[WHAT TO DO]
Do these statements agree with the text on Star Wars? Answer yes or no for each and quote the deciding words exactly.
1. In 1983, Lucas appeared to be finished with the undertaking.
2. In the 1980s, the media knew nothing of any grander plans.
3. Going into Episodes VI and III, fans thought more new Star Wars would follow.

While Star Wars continued beyond them, Return of the Jedi and Revenge of the Sith both released as the "last Star Wars movie". Lucas seemed done with the whole endeavor in 1983, and, in 2005, there was nowhere else to go: Star Wars had become "The Tragedy of Darth Vader", and his story was told. In both cases there was the lingering sense there could be more - Lucas' PR savvy meant the media were aware of grander plans in the 1980s (a six, nine or twelve saga, depending on when you asked him), and a prospective Episode VII captured fan imaginations for decades - but it was only abstract. Going into Episodes VI and III, fans expected this to be their last new Star Wars.

[LISTED RECORDS]
First-principles data

BaTi2O5 in C2, -2.4% (100) biaxial strain / r2SCAN / electron effective mass m* 0.98 m_e
Rh3Ag3Sb2 in P4mm, on the lattice of Co3Ag3Sb2 / PBEsol / near-Fermi-level density of states (DOS, window half-width ≈ 0.2 eV) 0.542 states/eV per atom
Ti5Nb2C3N4 in R3m, at 8 GPa / vdW-DF-cx / near-Fermi-level density of states (DOS, window half-width ≈ 0.4 eV) 0.332 states/eV per atom
LiPtInGa in F-43m / PBEsol / bulk elastic modulus 107 GPa
anatase-type SnO2 in I41/amd, -1.2% (001) biaxial strain / revPBE+D3(BJ) / atomic volume 13.8 Å3/atom [measured: unstrained SnO2 (P42/mnm): volume 11.92 Å³/atom (diffraction)]
AlCo in Pm-3m, constrained to the HfCo lattice / PBE / Fermi-surface average of vF 3.316 10⁵ m/s / largest local spin magnetic moment μ_spin 0.505 μB
Sr2TiHfO6 in P4/mmm / PBE (remark: doubtful) / hole effective mass (harmonic mean over directions) 1.312 m_e
Hf2CrN3 in P-3m1 / PBE (remark: not the ground state) / ΔEf -1.31 eV atom⁻¹
Zr2Si3C2Ge3 in Imm2 / PBE / atomic volume 17.3 Å3/atom
hexagonal Laves phase HfFe2, under uniaxial strain of +0.75% in the [0001] direction / PBE / net magnetic moment μ 1.01 μB per atom [measured: unstrained HfFe2 (Fd-3m): net moment 1.12 μB/atom (at 4.2 K)]
Sn4S3SeTe4 in P3m1 / revPBE+D3(BJ) (remark: doubtful: the average over energy may be far from the value at the Fermi level itself, and can even change the other way) / near-Fermi-level density of states (DOS, window half-width ≈ 0.4 eV) 0.392 states/eV per atom
In2GaAlSb4 in R3m / r2SCAN / D_calc 5.249 g/cm3 / average nearest-neighbor distance 2.710 angstrom / a-axis lattice constant 4.497 angstrom / cell parameter along the c axis 44.08 angstrom / average distance from the Sb site to its 4 nearest neighbors 2.755 angstrom
Ba2PbAs2 in Cmc21 / MACE-MPA-0 (machine-learned potential) / minimum optical phonon frequency ω_min at the Γ point (imaginary modes negative) 37.22 cm^-1
NaO3Cl in P21/m / PBEsol+D3 / bulk elastic modulus 36 GPa [measured: NaO3Cl (P213): bulk modulus 25.6 GPa (single crystal, 298 K, from single-crystal elastic constants)]
B2 RuSi / PBE (remark: doubtful) / near-Fermi-level density of states (DOS, window half-width ≈ 0.2 eV) 0.141 states/eV per atom
MgAg2SiS4 in I-4, +4.5% (001) biaxial strain / PBEsol / calculated direct band gap 1.768 eV
PdCoOS in R3m / r2SCAN (remark: doubtful: it includes the strain energy of another functional's geometry) / ΔEf -0.64 eV atom⁻¹
ZrSiC2 in P63mc / PBE / hole effective mass (harmonic mean over directions) 0.235 m_e
Mg3Sb2 in P-3m1 / PBEsol / D_calc 4.101 g/cm3 / average nearest-neighbor distance 2.868 angstrom / a-axis lattice constant 4.543 angstrom / cell parameter along the c axis 7.168 angstrom / average distance from the Sb site to its 7 nearest neighbors 2.944 angstrom [measured: density 3.99 g/cm³, a = 4.563, c = 7.234 Å (300 K, synchrotron powder XRD)]
antiperovskite Co4N / r2SCAN / net magnetic moment μ 1.33 μB per atom
rock-salt LiCl in Fm-3m / r2SCAN / atomic volume 16.5 Å3/atom [measured: volume 17.00 Å³/atom (diffraction)]
MoSeTe in P-6m2 / r2SCAN / hole effective mass (harmonic mean over directions) 0.989 m_e
NbFeCo3Cu3 in P-4m2, under uniaxial strain of -2.4% in the [001] direction / PET-OMat-S (machine-learned potential) / strain energy per atom 2.543 meV per atom / applied uniaxial stress (σ > 0 for tension) -2.767 GPa
YLuSi2O7 in C2, +1% uniaxial strain along [001] / PBE / calculated direct band gap 4.758 eV
SrCaO2 in P-6m2 / PBEsol / calculated direct band gap 3.345 eV
Mg4IBr7 in Cm / r2SCAN / ΔEf -1.72 eV atom⁻¹
NiTi2S2Se2 in Cm, -3% uniaxial strain along [100] / PBE / near-Fermi-level density of states (DOS, window half-width ≈ 0.2 eV) 0.385 states/eV per atom
B3P2As in Imm2 / PBEsol / minimum optical phonon frequency ω_min at the Γ point (imaginary modes negative) 217.5 cm^-1
Ti3AlN in Pm-3m, +1.5% biaxial strain in the (001) plane / PBE / atomic volume 14.3 Å3/atom
KLaTi2O6 in Amm2 / MACE-MPA-0 (machine-learned potential) / atomic volume 12.3 Å3/atom
Al2SeS in Pmn21, under uniaxial strain of +0.5% in the [001] direction / PBE / atomic volume 25.5 Å3/atom
Gd3Pd2Ni11B2 in Cmmm / PBE+U / a-axis lattice constant 5.140 angstrom / cell length b 8.628 angstrom / cell parameter along the c axis 11.03 angstrom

[TASK RESULT]
1. Yes: "Lucas seemed done with the whole endeavor in 1983"
2. No: "the media were aware of grander plans in the 1980s"
3. No: "fans expected this to be their last new Star Wars"